[Dixielandjazz] Feeling Hip about OKOM was Kenny G

Steve Barbone barbonestreet at earthlink.net
Sun Aug 13 13:23:02 PDT 2006


"Hal Vickery" <hvickery at svs.com> wrote:

> From what you're saying here, I'd say that fans of Kenny G and other "smooth
> jazz" players want the air of sophistication that goes with liking jazz (at
> least anything post bebop)without any of the challenge of actually listening
> to the musical ideas that you have to do if you're going to listen to "real
> jazz."
> 
> You have to admit, OKOM isn't considered very sophisticated anymore (if it
> ever was).  That air of sophistication came when people stopped actually
> dancing to the music.  You really did have to listen to the music then, and
> a lot of people stopped buying jazz records.
> 
> Still, jazz aficionados (at least if it's post 1945 jazz) are considered to
> be musical sophisticates.  They belong to this really cool secret club.
> It's cool to be "hip," but it's also intellectually challenging.
> 
> So what better to do to make your audience feel hip and sophisticated but to
> market the dreck you're selling as this really hip new kind of "smooth
> jazz."  Then you can close your eyes and knowingly nod as musicians of
> dubious improvisational talent play scales and noodle on their horns.  And
> if they hold a note for two minutes or play their scales really fast, you
> can let out a whoop because you're so moved by it.
> 
> I've had people who listen to this stuff tell me, "I love jazz, too."
> 
> "Oh, who do you like."
> 
> "Kenny G."
> 
> And they really say it like I'm supposed to be impressed at their
> sophistication.  That's what it's all about:  to feel hip without having to
> actually think about the music.

Interesting theory.

Now I don't want to get into the bad graces of the audience, but it has been
my experience that even OKOM Festival audiences include MANY who are not
really hip to the music. They talk quantity instead of quality. Like: "I
hate All Star sets because they spend too much time between numbers" That is
being focused on the wrong issue. All star sets usually produce some
unbelievably excellent jazz. That's where the focus should be. IMO of
course. And they try and impress the musicians about how much they know,
when they should think about how much they don't know. Damn, you should have
been in Condon's where WBD, Cutshall, Condon Russell, et al would play for
20 and talk for 20 minutes each 40 minute set. Yet the banter was exciting
too and those 3 or 4 numbers they played were better than going elsewhere
and hearing 40 minutes, 8 numbers, of unexciting jazz by a lesser band.

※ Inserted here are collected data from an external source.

W3Cu2 in No. 139 by r2SCAN -> formation energy 0.4 eV per atom
Nb4PdAg in Cmmm by MACE-MPA-0 (machine-learned potential) -> formation energy -0.1 eV per atom
Zr3MoPd2Si3 in No. 38 by r2SCAN -> formation energy -0.9 eV per atom
InGaAl3P5 in No. 160 by PBEsol -> formation energy -0.5 eV per atom
In3GaTe2SeS in No. 8 by PET-OMat-S+D3(BJ) (machine-learned potential) -> formation energy -0.4 eV per atom
Ru5Cu in No. 187 by MACE-MPA-0 (machine-learned potential) -> formation energy 0.1 eV per atom
Zr2TiGeO8 in No. 21 by optB86b-vdW (remark: doubtful: it includes the strain energy of another functional's geometry) -> formation energy -3.0 eV per atom
Cs2KInBr2Cl2 in No. 10 by PET-OMAD-S (machine-learned potential) -> formation energy -1.6 eV per atom
ScMoSnN in No. 187 by SevenNet-0 (machine-learned potential) -> formation energy -0.8 eV per atom
Cu2TlAlSe4 in I-42m by HSE06 -> formation energy -0.6 eV per atom
Ca2ScTaO6 in P4/mmm by r2SCAN+D3(BJ)-ATM -> formation energy -3.4 eV per atom
ZnGa2SnN4 in No. 82 by PBEsol -> formation energy -0.3 eV per atom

amorphous InGaZnO4 quenched at 3 K/ps, In atom (bonded to 6 O; 3.19 Å from the defect) at interstitial H (charge -1; as H on metal; nearest metals Ga at 1.6 Å, Zn at 1.8 Å, Zn at 2.5 Å, Ga at 2.6 Å and Zn at 2.7 Å) | r²SCAN (remark: not checked against measurements; a learned potential made the glass; usually not the lowest form at this charge; without the cell's charged background, about 0.2 eV higher per unit of positive charge; with the core hole its sign may differ) | initial-state In 1s binding-energy shift (relative to its element's mean in the defect-free film) -0.21 eV | initial-state In 1s binding-energy shift (relative to the same atom without the defect) -0.02 eV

Simulation summary

According to HSE, ZrTe$_{2}$ (zirconium ditelluride) (space group Fd$\bar{3}$m, cubic) (on the lattice of TiTe2) has a D(E) averaged from about 0.4 eV below to about 0.4 eV above E$_{F}$ of 0.172 states/eV per atom.

According to r²SCAN, Mg$_{3}$BN$_{3}$ (magnesium boron nitride) (space group P4/mmm, tetragonal) (-3% biaxial strain in the (001) plane) has an E$_{strain}$ of 20.17 meV per atom and an avg. in-plane stress (+ = tension) of -10.56 GPa.

At the HSE level, TaAlSeCl$_{4}$ (space group C2, monoclinic) (on the lattice of TaGaSeCl4) shows a theoretical direct band gap of 1.644 eV.

According to GGA-PBEsol, ZnGa$_{2}$STe$_{2}$Se (space group P1, triclinic) (+1.6% biaxial strain in the (100) plane) (remark: doubtful) has a relative permittivity ε$_{r}$ (electronic contribution, averaged over directions) of 9.128 and an orientationally averaged refractive index in the long-wavelength limit of 3.021.

At the SCAN+rVV10 level, Nb$_{4}$CuIn (space group I422, tetragonal) shows a theoretical electronic band gap of 0.00 eV.

At the optB88-vdW level, Cr$_{2}$MoRh$_{9}$ (space group P$\bar{3}$m1, trigonal) shows a magnetic moment of 0.26 μB/atom.

At the r²SCAN level, Hf4AsGaN2 (space group P-6m2) shows a ρ$_{calc}$ of 11.99 g/cm^3, a mean nearest-neighbour distance of 2.393 Å, a unit-cell parameter a of 3.310 Å, a lattice parameter c of 12.94 Å and an average nearest-neighbor distance at the 12-coordinate As site of 2.992 Å.

At the GGA-PBEsol level, TiZrZn2 (space group Fm-3m) (remark: doubtful: two programs disagree under PBEsol) shows an electron-phonon coupling parameter of 0.071.

According to GGA-PBEsol, K$_{2}$LaYTe$_{4}$ (space group P2/m, monoclinic) has an orientationally averaged effective hole mass (harmonic average) of 0.401 m_e, a Hill shear modulus of 16.69 GPa, a polycrystalline Young's modulus (Hill) of 41.85 GPa, a highest zone-center phonon frequency of the computed cell of 166.8 cm-1, a Poisson's ratio (Hill) of 0.254 and a polycrystalline longitudinal sound velocity of 3.276 km/s.

According to HSE, K$_{2}$Na$_{2}$SeTe (space group P4mm, tetragonal) has a theoretical direct band gap of 2.717 eV.

According to vdW-DF3-opt2, NaCdPTe$_{4}$ (space group I$\bar{4}$, tetragonal) has an atomic volume of 36.6 A^3/atom.

At the vdW-DF2 level, RbK2ScBr6 (space group R3) shows an atomic volume of 39.1 A^3/atom.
{"compound": "spinel Sn3N4", "space_group": "Fd-3m", "system": "+3.6% shear strain between [110] and [001]", "method": "DFT (PBE)", "mean nearest-neighbor separation [Å]": 2.143, "minimum first-shell distance around N [Å]": 2.104, "maximum first-shell bond length around nitrogen [Å]": 2.209}
{"compound": "Sn3PbO4", "system": "sheet, +1.6% uniaxial strain in its plane, at right angles to a shortest lattice vector, other dimensions held", "method": "HSE06@PBE", "remark": "doubtful", "ionization potential (IP) [eV]": 6.03}
{"compound": "Pd1 Pt3 Sn4 Ti4", "space_group": "P-43m, #215", "system": "using the Ti4PdPt3Ge4 cell parameters", "method": "DFT-LDA", "m_h* (harmonic average over directions) [mₑ]": 0.753}
{"compound": "Cu2 Li1 Lu1", "space_group": "Fm-3m, #225", "method": "DFT (PBEsol)", "C44 [GPa]": 1.67, "Hill-averaged Poisson ratio": 0.478, "longitudinal sound velocity v_l (polycrystalline) [km/s]": 3.044, "v_t (polycrystal) [km/s]": 0.622, "Debye temperature from elastic constants [K]": 83.83}
{"compound": "K3 Rb1 S4 Se1", "space_group": "R3m, #160", "method": "HSE06+D3(BJ)", "theoretical min. direct gap [eV]": 1.786}
{"compound": "Mg2Zn3O5", "space_group": "Imm2", "system": "-1.5% biaxial strain in the (010) plane", "method": "rigid-ion Morse (force field)", "mean atomic volume [Å³ per atom]": 11.7}
{"compound": "Hf3TaTi2N6", "space_group": "C2/m", "system": "-1.5% biaxial strain in the (001) plane", "method": "revTPSS", "DOS near E_F (about ±0.4 eV) [states/eV per atom]": 0.398}
{"compound": "Hf1 Mo3 S8", "space_group": "P-6m2, #187", "method": "TPSS", "DOS near E_F (about ±0.4 eV) [states/eV per atom]": 0.104}
{"compound": "Br1 Hg1 Mg1 P1", "space_group": "R3m, #160", "method": "DFT (PBEsol)", "mean atomic volume [Å³ per atom]": 28.2}
{"compound": "TaNb3S8", "space_group": "P-6m2", "method": "r²SCAN+D3(BJ)", "formation energy from the elements [eV/atom]": -1.26}
{"compound": "Ge1 Si7", "space_group": "Amm2, #38", "method": "DFT-LDA", "mean atomic volume [Å³ per atom]": 20.0}
{"compound": "S1 Se2 Sn1 Te1 Ti1", "system": "freestanding sheet, biaxially strained in plane by +2%", "method": "DFT (PBE)", "remark": "doubtful: the gap is so narrow that the bands may be crossed or inverted", "theoretical VBM–CBM gap [eV]": 0.08}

I also think that fans and musicians (me included) both get carried away
with themselves. We all think it's hip to like OKOM, sometimes to the
exclusion of many other musical forms. And we look down on the others. If we
learn anything in this musical world, we might learn that Jazz and/or
Instrumental Pop, and/or all the other forms of music exist in a big tent.
There is room for all inside it.

We pride ourselves on our ability to "hear" melody and melodic improvisation
(Linear) in OKOM while disparaging Charlie Parker because the bop he plays
has chord improvisation (Vertical). Do we realize that view is wrong? That
many OKOM improvs are vertical and that Parker's chorus on KoKo, the seminal
Bop tune, is a stunning example of Linear (Melodic) improvisation. Do most
fans, or even most musicians for that matter, know the difference between
melodic (linear) and chordal (vertical) improv? Hint: No, "Melodic Improv"
is not "embellishing" on the melody.

We heretofore blamed Kenny G for calling his work Jazz (wrong). And then by
measuring his talent against other jazz musicians which compounds the first
wrong.  

I think we are all guilty of taking ourselves and our opinions too
seriously. This is jazz music. About which Louis A said: "Jazz is what I
play for a living." And yet many of us bitch about those of us who bring
money into the equation. Like that's not cool.

Come on folks, give others a break. Jazz would have never made it out of New
Orleans except for the fact that a poor N.O. jazz musician found he could
make $52 a week in Chicago or L.A. as opposed to about $8.50 a week in N.O.
Why else would musicians migrate? MONETARY OPPORTUNITY was the catalyst, not
the desire to play or make art for art's sake.

Same for visual shtick. Damn, it was there from the very beginning. Why now
would any of us live in denial about its value now, and/or think it uncool?

So lets not get carried away about how knowledgeable or cool we are. Truth
of the matter is we don't know a lot more . . . than we do know.